Peter Baranowski: Addicted – Locarno, Pardino d’oro
During the 23 minutes of this film we never leave the seat of the car in which the German protagonist is travelling to Morocco to visit his estranged Italian girlfriend. Peter Baranowski presents a minimalistic story through an innovative and comparatively minimalist visual solution, which creates unbelievable tension. The restricted view from the car makes us want to see more all the time, as we miss the shots which usually show us the other parts of the space. Rauschgift (Addicted) is great because this visual style is in unison with the story, where the guy being far from his girlfriend is simply unable to understand and to see what’s going on with her and her emotions towards him. The final shot, when all we can see is the small white spot of the flashlight disappearing in the night through the windshield, is just astonishing. The short film jury in Locarno probably rewarded the fine cinematography and the consistency of the author in pursuing the chosen visual and dramatical path.

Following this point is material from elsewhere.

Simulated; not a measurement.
{"film": "amorphous In–Zn oxide (In:Zn = 1:1)", "defect": "an oxygen vacancy", "method": "Plane-wave PAW DFT in VASP 6.6.1, with the potentials In_d, Ga_d_GW, Zn, O and H, at 450 eV, in a periodic amorphous cell of about 72 metal atoms, made self-consistent at the one k-point (¼, ¼, ¼). Each run begins with a rough one in PBEsol, which in a charged cell gives a BRMIX warning, as it starts from neutral atoms. Every run is a single point at a structure that r²SCAN relaxed in our DFT code, in a cell that a learned potential had quenched. A defect's structure is a minimum from a search about one site. It needn't be the lowest there, nor its charge the stable one. The cell has one defect for about 100 O, and a uniform background cancels any charge. Its O are matched to the perfect film's by the least movement, which also names any vacant site, and a distance from the defect is from the nearest of that site and its H. r²SCAN and LAK are meta-GGAs, and HSE06 is a screened hybrid. A hyperfine coupling, as ESR or ENDOR sees it, is between the cell's one unpaired electron and a nucleus, with the atoms at rest, scalar relativity and no spin–orbit coupling. It has an isotropic (Fermi contact) part and a dipolar one, and its principal values include both. The core's polarisation is included for O, and left out for the metals. The nuclear g-factors are 5.586 for ¹H, −0.758 for ¹⁷O, 1.231 for ¹¹⁵In, 1.344 for ⁶⁹Ga and 0.350 for ⁶⁷Zn, from PySCF's table. An atom's spin is that within its own sphere, so the atoms' spins add up to less than one, and H's small sphere holds only about 37% of a neutral H atom's. The spread is the share of the atoms over which the spin lies, by the participation ratio of their spins' sizes. The pattern's standard deviation is that in field of all the ESR lines together, resolved splittings included, from the couplings of all the cell's In, Ga and H, taken as those isotopes, over all directions, at a g of 2 and in a much greater field. It isn't one line's width, and where one nucleus gives most of it, ESR would see separate lines. In, Ga and Zn count as bonded to O within 2.65, 2.35 and 2.5 Å, and to H within 2.45, 2.2 and 2.25, and H to O within 1.3.", "film's_making": "The film is modelled by 7 cubic, periodic and stoichiometric cells of 162 atoms, with no surface and no hydrogen of their own. A learned potential cooled each from a melt, at 10 K/ps from 1,900 to 700 K, at no pressure. 5 more of this film's cells were dropped for beginning to crystallise. r²SCAN relaxed the cells to zero pressure, though a cube keeps a shear stress of about 1 GPa, and aged them: it put a vacancy (neutral, and +2) or a proton at each O, or a hydride beside each metal atom, relaxed, undid that and relaxed again, and kept any form that was over 0.04 eV lower with no O–O or metal–metal bond. A wider search can still find lower ones. A sputtered or ALD film isn't made so, and its structure may differ.", "known_errors": "Such a form is almost never the stable one, and many sites have none. Of our first 600, 99% lay over the mean of the two neighbouring charges in HSE06, and a neutral H atom by 1.7 to 3.0 eV. In eight small radicals in r²SCAN, each element's largest principal values were on average within 3% of those of PySCF with all electrons. In another, whose spin lies in a p orbital of O, r²SCAN's isotropic part there was 50% too large, and HSE06's 4%. At a Zn with spin in its d shell, the core's term that is left out can exceed the isotropic coupling. In six defects' cells in r²SCAN, four k-points moved the largest isotropic coupling by at most 3%, though in three the gap closed, so a larger cell, which wasn't tried, might not hold the electron so. LAK's and HSE06's values are at r²SCAN's structure, and would differ at their own. No second code has repeated a film.", "lab_check": "Against the largest principal values at ten nuclei, of interstitial Zn in ZnSe, H in CaF₂, muonium in MgO and the radicals ZnH, GaO and InO, HSE06's median miss was 5%, with eight within 30%, which passes our bars of 15% and three quarters. r²SCAN's was 5%, and LAK's 6%. But the only Ga and In among them, in GaO and InO, were 46 and 68% too small in HSE06, 30 and 44% in r²SCAN, and 10 and 12% in LAK. We found no measured coupling of a vacancy, or in a film.", "series": "Hyperfine couplings: oxygen vacancies in amorphous In–Zn oxide (In:Zn = 1:1)", "cell": {"name": "cell 3, site 153", "atoms_with_no_defect": "In36 Zn36 O90", "side_Å": 12.68, "film's_density_g/cm³": 6.32}, "charge": "+1", "metals_about_the_vacant_site_in_the_perfect_film": "In3Zn", "atoms_within_4_Å_of_the_defect_or_described_below,_by_their_numbers_in_this_cell,_xyz_in_Å": "the vacant site: 0.00 0.00 0.00; In 12: -1.51 -0.06 1.52; In 8: -1.49 -1.54 -1.34; Zn 68: 1.13 1.86 1.42; O 157: 0.41 -1.83 -2.10; O 81: -2.32 1.56 0.32; In 10: 2.27 -1.21 -1.26; O 122: 0.28 2.54 -1.51; O 155: 2.06 0.30 2.16; O 124: 2.04 -2.39 0.41; O 110: -2.21 -2.27 0.50; O 125: 2.36 0.63 -2.12; Zn 51: 0.51 1.45 -3.03; O 158: -2.85 -0.15 -1.85; Zn 63: -1.65 2.56 -1.56; O 140: -0.36 2.95 1.86; O 84: -0.77 0.35 3.42; Zn 48: 0.87 -0.92 3.42; O 128: 2.44 2.81 0.35; In 25: -4.00 -3.22 -0.37; In 34: -2.65 3.46 1.24", "about_this_form": ["In r²SCAN this form's highest filled level lies over the conduction edge or within 0.6 eV of it, so in a larger cell the band may take its electrons."], "electrons": "one more than O²⁻, OH⁻, H⁻ and H₂ need", "energy_over_the_mean_of_the_two_neighbouring_charges'_forms_in_HSE06_in_dft,_which_is_positive_if_this_form_is_never_the_stable_one_eV": 0.7, "spin's_spread": {"r²SCAN": 0.052, "LAK": 0.047, "HSE06": 0.041}, "atom_with_the_most_spin_in_its_sphere": {"r²SCAN": "In 12", "LAK": "In 12", "HSE06": "In 12"}, "nuclei,_which_are_any_H_and_the_atoms_with_the_most_spin_or_contact_density": [{"nucleus": "¹¹⁵In of atom 12", "neighbours": "O at 2.09, 2.11, 2.18 and 2.53 Å; nearest metal Zn at 3.16 Å", "from_the_defect_Å": 2.14, "in_the_perfect_film": "O at 2.07, 2.10, 2.12, 2.18 and 2.33 Å; nearest metal Zn at 3.03 Å", "moved_from_there_Å": 0.06, "spin_in_s,_p_and_d": {"r²SCAN": "0.128 0.071 -0.001", "LAK": "0.140 0.079 -0.004", "HSE06": "0.151 0.070 0.002"}, "isotropic_coupling_MHz": {"r²SCAN": 4023, "LAK": 4239, "HSE06": 4307}, "principal_values_MHz": {"r²SCAN": [3949, 3952, 4168], "LAK": [4156, 4162, 4399], "HSE06": [4227, 4232, 4463]}}, {"nucleus": "¹⁷O of atom 110", "neighbours_(and_how_many_O_each_metal_has)": "In at 2.11 Å (4 O), In at 2.17 Å (5 O), In at 2.21 Å (6 O), In at 2.53 Å (4 O)", "from_the_defect_Å": 3.21, "in_the_perfect_film": "In at 2.12 Å (5 O), In at 2.25 Å (5 O), In at 2.30 Å (6 O), In at 2.33 Å (5 O)", "moved_from_there_Å": 0.31, "spin_in_s,_p_and_d": {"r²SCAN": "0.011 0.056 0.000", "LAK": "0.011 0.061 0.000", "HSE06": "0.012 0.054 0.000"}, "isotropic_coupling_MHz": {"r²SCAN": -100, "LAK": -103, "HSE06": -110}, "principal_values_MHz": {"r²SCAN": [-89, -89, -122], "LAK": [-92, -92, -125], "HSE06": [-97, -98, -133]}}, {"nucleus": "¹⁷O of atom 81", "neighbours_(and_how_many_O_each_metal_has)": "In at 2.13 Å (5 O), In at 2.14 Å (6 O), In at 2.18 Å (4 O), Zn at 2.23 Å (4 O)", "from_the_defect_Å": 2.82, "in_the_perfect_film": "In at 2.11 Å (5 O), In at 2.15 Å (6 O), In at 2.18 Å (5 O), Zn at 2.27 Å (4 O)", "moved_from_there_Å": 0.08, "spin_in_s,_p_and_d": {"r²SCAN": "0.007 0.054 0.000", "LAK": "0.007 0.059 0.000", "HSE06": "0.008 0.054 0.000"}, "isotropic_coupling_MHz": {"r²SCAN": -65.1, "LAK": -68.2, "HSE06": -71.7}, "principal_values_MHz": {"r²SCAN": [-54.5, -54.6, -86.2], "LAK": [-57.6, -57.9, -89.1], "HSE06": [-60.5, -60.8, -93.8]}}, {"nucleus": "¹¹⁵In of atom 8", "neighbours": "O at 2.01, 2.07, 2.11 and 2.14 Å; nearest metal In at 3.14 Å", "from_the_defect_Å": 2.53, "in_the_perfect_film": "O at 2.00, 2.07, 2.12, 2.22 and 2.42 Å; nearest metal In at 3.19 Å", "moved_from_there_Å": 0.24, "spin_in_s,_p_and_d": {"r²SCAN": "0.008 0.006 0.005", "LAK": "0.007 0.005 0.006", "HSE06": "0.010 0.007 0.005"}, "isotropic_coupling_MHz": {"r²SCAN": 259, "LAK": 206, "HSE06": 267}, "principal_values_MHz": {"r²SCAN": [243, 247, 286], "LAK": [188, 193, 237], "HSE06": [250, 254, 297]}}, {"nucleus": "¹¹⁵In of atom 25", "neighbours": "O at 2.08, 2.12, 2.19, 2.21, 2.37 and 2.61 Å; nearest metal Zn at 2.96 Å", "from_the_defect_Å": 5.15, "in_the_perfect_film": "O at 2.11, 2.16, 2.18, 2.30, 2.45 and 2.47 Å; nearest metal Zn at 2.95 Å", "moved_from_there_Å": 0.17, "spin_in_s,_p_and_d": {"r²SCAN": "0.006 0.004 0.001", "LAK": "0.006 0.004 0.001", "HSE06": "0.007 0.004 0.001"}, "isotropic_coupling_MHz": {"r²SCAN": 197, "LAK": 175, "HSE06": 194}, "principal_values_MHz": {"r²SCAN": [192, 192, 207], "LAK": [169, 170, 185], "HSE06": [188, 189, 204]}}, {"nucleus": "¹¹⁵In of atom 34", "neighbours": "O at 2.13, 2.14, 2.16, 2.20, 2.31 and 2.43 Å; nearest metal Zn at 3.11 Å", "from_the_defect_Å": 4.53, "in_the_perfect_film": "O at 2.14, 2.15, 2.20, 2.20, 2.30 and 2.32 Å; nearest metal Zn at 3.13 Å", "moved_from_there_Å": 0.05, "spin_in_s,_p_and_d": {"r²SCAN": "0.003 0.002 0.001", "LAK": "0.003 0.002 0.001", "HSE06": "0.004 0.002 0.001"}, "isotropic_coupling_MHz": {"r²SCAN": 98, "LAK": 83, "HSE06": 102}, "principal_values_MHz": {"r²SCAN": [95, 96, 103], "LAK": [80, 81, 89], "HSE06": [99, 100, 108]}}], "ESR_pattern's_standard_deviation_mT": {"whole": {"r²SCAN": 414.6, "LAK": 436.2, "HSE06": 443.7}, "without_the_nucleus_that_adds_most": {"r²SCAN": 36.8, "LAK": 30.3, "HSE06": 37.3}}, "run_times": ["r²SCAN single point with spin, and hyperfine couplings, in VASP (161 atoms): 2,356 s on 16 vCPUs (AMD EPYC).", "LAK single point with spin, and hyperfine couplings, in VASP (161 atoms): 2,472 s on 16 vCPUs (AMD EPYC).", "HSE06 single point with spin, and hyperfine couplings, in VASP (161 atoms): 2,855 s on 32 vCPUs (AMD EPYC)."]}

Park Chan-Wook: Night Fishing – Berlinale, Golden Bear
Established and well-known directors rarely turn up in short film competitions. Even if they are working in the short format, they are usually doing so as part of a team producing a sketch-film. Korean filmmaker Park Chan-Wook, however, showed up in the Berlinale competition last year with a technical innovation, a film shot with iPhone. The challenge of his project (Night Fishing) was, of course, the integration of the tool of most home videos of our time into a cinematic format. What made his technically innovative project interesting is that he did not use this new tool in a conventional way. He chose a crazy, mythical and at the same time funny narrative which was shot in a playful and very mobile visual style (which was made possible by the “camera”). The story of the death of the lonely fisherman, his meeting with a medium bearing the soul of his daughter during the night and finally, his funeral is as crazy as a Park Chan-Wook movie can get. But what made this film really intriguing was the fact that the almost 50-year-old filmmaker was able to create the most youthful film of the competition, and that he was able to forget and leave behind all the visual and narrative effects and solutions he had developed and had been using for years.

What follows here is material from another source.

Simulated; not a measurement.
{"formula": "Li3N", "space_group": "P6/mmm", "property": "how the gap and the moments change with volume and pressure", "method": {"name": "a calculation under pressure, starting from the crystal as relaxed in revPBE+D3", "program": "our DFT code", "run_in": "revPBE+D3", "as_run": ["Our DFT code calculated the response to pressure, in revPBE+D3."], "in_general": "The crystal is held at 2% less and more volume, or 1% if its gap is narrow, with its shape and atoms relaxed, in the ground state's own method and magnetic order. The gap is that method's own, and not a hybrid's. No slope counts where the two sides differ widely, as when another band edge or spin state takes over. Our DFT code or VASP gives each cell's forces, stress, moments and levels. Our DFT code relaxes the atoms, and our own scripts do so for VASP, whose stress they correct for its cutoff. They also choose the cells and take differences."}, "values": {"gap's_slope_with_the_logarithm_of_the_volume_in_eV": 0.47, "gap's_slope_with_pressure_in_meV_per_GPa": -7.7, "least_direct_gap's_slope_with_the_logarithm_of_the_volume_in_eV": -3.16, "growth_of_the_moments_for_1%_more_volume_in_%": null, "bulk_modulus_under_hydrostatic_pressure_in_GPa": 62}, "structure": {"cell": {"a": 3.517, "c": 3.729}, "sites": [["Li", "1a", 0, 0, 0], ["Li", "2d", "1/3", "2/3", 0.5], ["N", "1b", 0, 0, 0.5]], "relaxed_in": "revPBE+D3", "starting_structure": "a measured one from the Crystallography Open Database"}, "notes_on_the_results": {"notes": ["Our DFT code calculated the response to pressure, in revPBE+D3.", "Under pressure: with 2% less and more volume (steps of 0.02 in ln V), and the shape and atoms relaxed, the pressure changes by +1.28 and −1.18 GPa, which is a bulk modulus of 61.5 GPa. Each 1% of volume changes a by 0.33% and c by 0.34%.", "The revPBE+D3 gap changes by −10 meV when squeezed and by +9 meV when stretched, so dE/d ln V is 0.47 eV and dE/dP is −7.7 meV per GPa.", "The least direct gap changes by +64 meV when squeezed and by −63 meV when stretched, so its dE/d ln V is −3.16 eV and its dE/dP is 51.4 meV per GPa."]}, "run_times": {"this_calculation": ["Our DFT code, revPBE+D3 relaxation in a fixed cell, 5 runs (4 atoms, 1,210 k-points, 1 step): 1 to 2 s each on 4 vCPUs (AMD EPYC), summing to 7 s.", "Our DFT code, revPBE+D3 single point with band energies, 3 runs (4 atoms, 294 k-points): from 1 s (bands at 73 k-points) to 1 s (bands at 59 k-points) on 4 vCPUs (AMD EPYC), summing to 3 s.", "Together these used 40 vCPU-seconds."]}}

Ruben Östlund: Incident by a Bank – Tampere, Grand Prix
Ruben Östlund’s short consists of one ten-minute-long take which presents the recording of an unsuccessful bank robbery in the center of Stockholm. In Incident by a Bank, the filmmaker takes the position of an accidental observer, who – as we so often see in real life – turns on his camera when something unusual happens on the street. An interesting twist of the concept is created through the presence of two guys, who do the same as the filmmaker: they notice the suspicious figures early, and when they become aware of the situation, instead of trying to stop them or alert the police or the other passers-by, they start filming with their phones. As we watch the scene, we start to interpret this both as a social criticism of the indifference of the welfare society and as a typical Scandinavian absurd. But soon we realise that the filmmaker formulating this criticism is, ironically, doing the same. The situation and its visual formulation clearly remind us of the iconic Swedish filmmaker, Roy Andersson.
Maryna Vroda: Cross-country – Cannes. Palme d’Or
A different case is that of Ukrainan filmmaker Maryna Vroda, who presented a visually low-key short film last year. What makes Cross-country outstanding is its irregular narrative structure, which promises a new story several times, but instead of following a thread, it always moves away to a different situation. The cross-country running of a teenage class becomes a story of excommunication and gang practices, to continue as a thriller by the discovery of a murder and to finish as a lonely meditation on a lake shore. Vroda flashes the possibility of several different stories, but as the film drifts away from every one of them, with the fantastic final shot of the guy stumbling in the huge balloon on the water, it becomes as poetic as a film can get. Only in the end do we understand that instead of looking for a coherent story, we should watch this film as a poem that sketches different images, moods and conditions, but that never goes into detailed explanation.
Daring cinema – this phrase comes to mind after watching these four shorts. The courage of the authors to choose and pursue unusual and innovative visual and narrative structures seems to be the key of their success. And at the end of the day, this is just natural, because this is the only reason why short films should exist – for conventional cinema, there are plenty of feature films.